I think the children learned valuable lessons about responsibility for their surroundings by cleaning and helping, but it did take from my class time and planning time.

Then there was bus duty. That’s what they called it when we had to supervise the kids before and after school as the buses brought them and took them home. It was done a week at a time on a rotating basis. If a child got on the wrong bus, or wandered off with a friend…we stayed until they were found. It was our job, and they were our responsibility.

We also had lunchroom duty. What fun that was. There were always visiting parents for lunch. If we tried to get students to comply with the rules, some parents would report us for being too strict. If we let them get away with too much, some would get upset with that. Lunchroom duty was the worst.

The last few years I taught, the county offices decided that principals offices were to be authoritarian, not disciplinarian in nature. That made life easy for them, but we had nowhere to turn for the real discipline problems. I had one boy who did not qualify for a special class (don’t ask me why), but he had serious problems. He would start kicking the walls and banging his head against the blackboard until it was a dangerous situation. If I tried to intervene, he would kick me as well.

Luckily the assistant principal and I had an understanding. He would come to the class and take him down to his office to calm down. He got kicked also. The parents were at their wits end, and gave permission for us to do this. We never knew what triggered his outbursts. Calm one minute, violent the next. No help in sight. At the end of the year his parents gave me a hug and a small gift. They did care but they were victims of the system as well.

We did do some teaching in between all the realities of life in a community that harbored drug dealers. We did good teaching, and there was a lot of good learning that went on.

We had a guidance counselor who had all the materials of James Dobson lined up in her office. When I discovered she shared those materials with the parents of the children she was counseling…I just handled things myself. I wondered often if the county approved those materials. In this area they probably did.

Did I tell you about the head lice? Once our principal decided head lice were annoying the office staff and bothering him, so he decreed there would be no more. We had one of the worst outbreaks ever about that time. We spread them out across the room and tried to be casual. Parents came to me asking what to do about the situation. I said go over my head to the county. They did, and the supervisor took care of it at once.

Once I was told by the principal that a mother called and said her son was being bullied during PE time. I told him that the coach and I had discussed it…that her son WAS the bully. He terrorized the other kids. The coach and I had a conference with the mother before she called the principal. We were both told to fix it, and not make the mother angry. An impossible task among many other impossible tasks.

There were great successes along the way. I saw students with severe learning disabilities get the help they needed to be productive citizens. Some with IQs in the 170s who simply could not read but were math geniuses. I know some went to college, I don’t know about the others.

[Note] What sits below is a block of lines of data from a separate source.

compound & symmetry & functional & r2SCAN band gap without spin-orbit coupling [eV] \\
\hline
Ag2SiTe3 & Cmc21 & ML-r2SCAN & 0.81 \\
Na$_{2}$Ta$_{2}$MnTeSeF$_{3}$ & P1, No. 1 & ML-r2SCAN & 0.91 \\
K$_{8}$TiGeO$_{8}$ & P1, No. 1 & ML-r2SCAN & 3.23 \\
C14H12Te6 & Pm & ML-r2SCAN & 1.26 \\
lithium niobate (LiNbO$_{3}$) & R3m, No. 160 & ML-r2SCAN & 3.61 \\
Cs$_{2}$Te$_{2}$O$_{5}$ & Ima2, No. 46 & ML-r2SCAN & 3.13 \\
C$_{10}$H$_{8}$N$_{2}$O$_{2}$ & C2/c, No. 15 & ML-r2SCAN & 2.75 \\
CsNaHfO$_{3}$ & Cmcm, No. 63 & ML-r2SCAN & 4.49 \\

ML-r²SCAN+rVV10 gives Zn0.5Si0.29Al0.12In0.09O1.395 glass (remark: a learned potential made the glass) a formation energy E_f of -2.29 eV atom⁻¹.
ordered MgTe₀.₅Se₀.₅ in I4̄2d, Se interstitial, in the growth limit that most favours this defect by ML-r2SCAN+rVV10 with HSE06 band edges (remark: further charges may be stable) → formation energy with the Fermi level at midgap 2.1 eV
ordered Ba₀.₂Sr₀.₄Ca₀.₄TiO₃ in Immm, Pb-for-Ba substitution, in the growth limit that most favours this defect by ML-r2SCAN with HSE06 band edges (remark: further charges may be stable) → formation energy with the Fermi level at midgap 0.5 eV
Fe1 Pt1 Sn2 Ta2 in I4̄2d, B-for-Sn substitution, in the growth limit that most favours this defect by ML-r2SCAN with HSE06 band edges (remark: further charges may be stable) → formation energy with the Fermi level at midgap 4.0 eV
ordered BeTe₀.₇₅Se₀.₂₅ in P4̄m2, interstitial Au, in the growth limit that most favours this defect by ML-r2SCAN with HSE06 band edges (remark: further charges may be stable) → formation energy with the Fermi level at midgap 2.5 eV
La1 O5 Tc1 in Cmcm, La interstitial, in the growth limit that most favours this defect by ML-r2SCAN with HSE06 band edges (remark: further charges may be stable) → formation energy with the Fermi level at midgap 0.7 eV
Bi1 Nb7 O19 in C2/m, N-for-O substitution, in the growth limit that most favours this defect by ML-r2SCAN with HSE06 band edges (remark: further charges may be stable) → formation energy with the Fermi level at midgap 3.0 eV
Ga1 O6 Sc3 in P1̄, interstitial B by an ML model of the study of a defect (r2SCAN, against HSE06's band edges, with one trapped carrier's self-interaction removed) (remark: further charges may be stable) → defect formation energy E_f (E_F at midgap, most favorable chemical potentials) 2.1 eV
Mg3 N4 W1 in Pmn2₁, C-for-N substitution, in the growth limit that most favours this defect by ML-r2SCAN with HSE06 band edges (remark: further charges may be stable) → formation energy with the Fermi level at midgap 1.9 eV
MgBe2S3 in Cc, Si on S's site by an ML model of the study of a defect (r2SCAN, against HSE06's band edges) (remark: further charges may be stable) → defect formation energy E_f (E_F at midgap, most favorable chemical potentials) 3.1 eV
scandium orthoarsenate in I4₁/amd, N-for-O substitution, in the growth limit that most favours this defect by ML-r2SCAN with HSE06 band edges (remark: further charges may be stable) → formation energy with the Fermi level at midgap 3.5 eV
calcium bismuth tantalate in Cmc2₁, Pb-for-Bi substitution, in the growth limit that most favours this defect by ML-r2SCAN with HSE06 band edges (remark: further charges may be stable) → formation energy with the Fermi level at midgap 0.3 eV
Ba2 O5 Tl2 in C2/m, interstitial Co by an ML model of the study of a defect (r2SCAN, against HSE06's band edges) (remark: further charges may be stable) → defect formation energy E_f (E_F at midgap, most favorable chemical potentials) 0.6 eV
C₁₂H₁₆O₄ in P1̄, C vacancy defect, in the growth limit that most favours this defect by ML-r2SCAN with HSE06 band edges (remark: further charges may be stable) → formation energy with the Fermi level at midgap 0.6 eV
Cu2InSbS4 in I-4, Sb on In's site, in the growth that favours it most by ML-r2SCAN with HSE06 band edges (remark: further charges may be stable) → formation energy with the Fermi level at midgap 0.7 eV
ScSbSe3 in P21/m, Al on Sc's site, in the growth that favours it most by ML-r2SCAN+rVV10 with HSE06 band edges (remark: further charges may be stable) → formation energy with the Fermi level at midgap 0.2 eV
ordered Ga₀.₅Al₁.₅O₃ in R3, interstitial H by an ML model of the study of a defect (r2SCAN, against HSE06's band edges, with one trapped carrier's self-interaction removed) (remark: further charges may be stable) → defect formation energy E_f (E_F at midgap, most favorable chemical potentials) 1.6 eV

ML-r2SCAN+rVV10 gives Sc2Zn6Ag2Se5O5 (Pc) (remark: without LO-TO splitting) a highest phonon wavenumber at q = 0 (without LO–TO splitting) of 631 cm-1.
ML-DFT (r2SCAN) predicts that a (112)-oriented tetragonal LiReO<sub>4</sub> surface (I4<sub>1</sub>/acd) has a surface energy per unit area of 0.22 J m⁻².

According to ML-HSE06+SOC, the interface of Al0.875Ga0.125As0.0625Sb0.9375 with AlAsSb (Sb content 81.25%), pseudomorphic on In0.875Al0.125As(001) (remark: this method failed a lab check) has an E_c(second layer) - E_c(first layer) of -0.04 eV.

Output of a DFT surrogate for possibly hypothetical materials (not first-principles results):

Compound, Space group, Functional, Static dielectric constant ε0
CaPdF5, Immm, ML-r2SCAN and HSE06, 7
LaInAl3 (Immm)
functional: ML-PBEsol + SOC
bulk resistivity at room temperature: 24.4 μΩ-cm

K2Mo(SeN3)2 (C2/m)
functional: ML-r2SCAN+U
remark: without LO-TO splitting
highest phonon wavenumber at q = 0 (without LO–TO splitting): 1379 1/cm

Zn2Sb2S5 (P-3m1)
functional: ML-r2SCAN meta-GGA
K_0: 32.6 GPa

VRh contact on GaAs(001)
functional: ML-r2SCAN meta-GGA
γ_int: 0.53 J/m²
As3Ga5Te3 (space group Pmm2) was studied in ML-DFT-r2SCAN, where its transverse sound speed equals 2.40 km/s.
Within ML-r2SCAN+rVV10, C4H10N8O6Sr (space group P-1) is found to have a transverse sound speed of 2.37 km/s.
Within ML-DFT-r2SCAN, CaCu5Au (space group R-3m) is found to have a transverse sound speed of 2.09 km/s.
Mn2O6Sr3 (space group Pmm2) was studied in ML-DFT-r2SCAN, where its transverse sound speed equals 3.62 km/s.
Within ML-r2SCAN+rVV10, AgTe2Tl3 (space group P2_1/c) is found to have a transverse sound speed of 1.061 km/s.
AgHf2O8Te (space group Cmmm) was studied in ML-DFT-r2SCAN, where its transverse sound speed equals 3.19 km/s.
Within ML-DFT-r2SCAN, CuFe6Ti5 (space group Immm) is found to have a transverse sound speed of 2.90 km/s.
Sc4Sb2SiTe (space group P2/m) was studied in ML-DFT-r2SCAN, where its transverse sound speed equals 2.93 km/s.
Ba2MgCu4As3 (space group P-4m2) was studied in ML-DFT-r2SCAN, where its transverse sound speed equals 2.37 km/s.
Within ML-r2SCAN+rVV10, CrCu(CS3)(SH) (space group P6_3/m) is found to have a transverse sound speed of 2.25 km/s.
AmCoO6Sb (space group P4_2nm) was studied in ML-r2SCAN+U, where its transverse sound speed equals 3.08 km/s.
Al2Sn2Te5 (space group C2/m) was studied in ML-r2SCAN+rVV10, where its transverse sound speed equals 1.47 km/s.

# Learned estimates of DFT results

1. β-(In₀.₂₅Ga₀.₇₅)₂O₃–β-Al₀.₅In₀.₅GaO₃ heterointerface on β-Al₀.₂₅In₀.₂₅Ga₁.₅O₃(010): an ML model of a dielectric-dependent hybrid with spin–orbit coupling (remark: this method failed a lab check) conduction band offset of β-Al₀.₅In₀.₅GaO₃ with respect to β-In₀.₅Ga₁.₅O₃ 0.38 eV
2. SrZrO₃–SrSnO₃ heterointerface on PrScO₃(001): an ML model of a dielectric-dependent hybrid with spin–orbit coupling (remark: this method failed a lab check) conduction band offset of SrSnO₃ with respect to SrZrO₃ -1.74 eV
3. β-Al₀.₂₅In₀.₅Ga₁.₂₅O₃–β-(In₀.₂₅Ga₀.₇₅)₂O₃ heterointerface on β-Al₀.₇₅In₀.₂₅GaO₃(010): an ML model of a dielectric-dependent hybrid with spin–orbit coupling (remark: this method failed a lab check) conduction band offset of β-In₀.₅Ga₁.₅O₃ with respect to β-Al₀.₂₅In₀.₅Ga₁.₂₅O₃ -0.20 eV
4. La₀.₅Y₀.₅InO₃–YScO₃ heterointerface on KNbO₃(001): an ML model of a dielectric-dependent hybrid with spin–orbit coupling (remark: this method failed a lab check) conduction band offset of YScO₃ with respect to La₀.₅Y₀.₅InO₃ 1.62 eV
5. La0.5Y0.5InO3/BaSnO3 on SrTiO3(001): an ML model of a dielectric-dependent hybrid with spin–orbit coupling (remark: this method failed a lab check) conduction band offset of BaSnO₃ with respect to La₀.₅Y₀.₅InO₃ -2.05 eV
6. LaAl₀.₅Lu₀.₅O₃–LaAl₀.₅Y₀.₅O₃ heterointerface on KNbO₃(001): an ML model of a dielectric-dependent hybrid with spin–orbit coupling (remark: this method failed a lab check) conduction band offset of LaAl₀.₅Y₀.₅O₃ with respect to LaAl₀.₅Lu₀.₅O₃ 0.01 eV
7. β-Al1.5In0.25Ga0.25O3/β-Al0.75In0.25GaO3 on β-Al0.5Ga1.5O3(001): an ML model of a dielectric-dependent hybrid with spin–orbit coupling (remark: this method failed a lab check) conduction band offset of β-Al₀.₇₅In₀.₂₅GaO₃ with respect to β-Al₁.₅In₀.₂₅Ga₀.₂₅O₃ -0.45 eV
8. KTaO3/NaSbO3 on SrTiO3(001): an ML model of a dielectric-dependent hybrid with spin–orbit coupling (remark: this method failed a lab check) conduction band offset of NaSbO₃ with respect to KTaO₃ -1.04 eV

I would like for Arne Duncan to come to classrooms like those I saw and worked in and tell those teachers they are inept and failing. That we need merit pay. That the students we loved and taught were to be tested to show if we were good teachers or not. They would have worked their hearts out to please, but reality would set in. Some could not do the tests that were made for one size to fit all.

God did not make children that way. He did not intend for them to be treated like that, like robots.

I know it really does no good to keep posting about the coming destruction of public schools. But it needs to be done.

I never set foot back into a classroom after I retired. I talk to many teachers who are not yet retired. They will not go back either.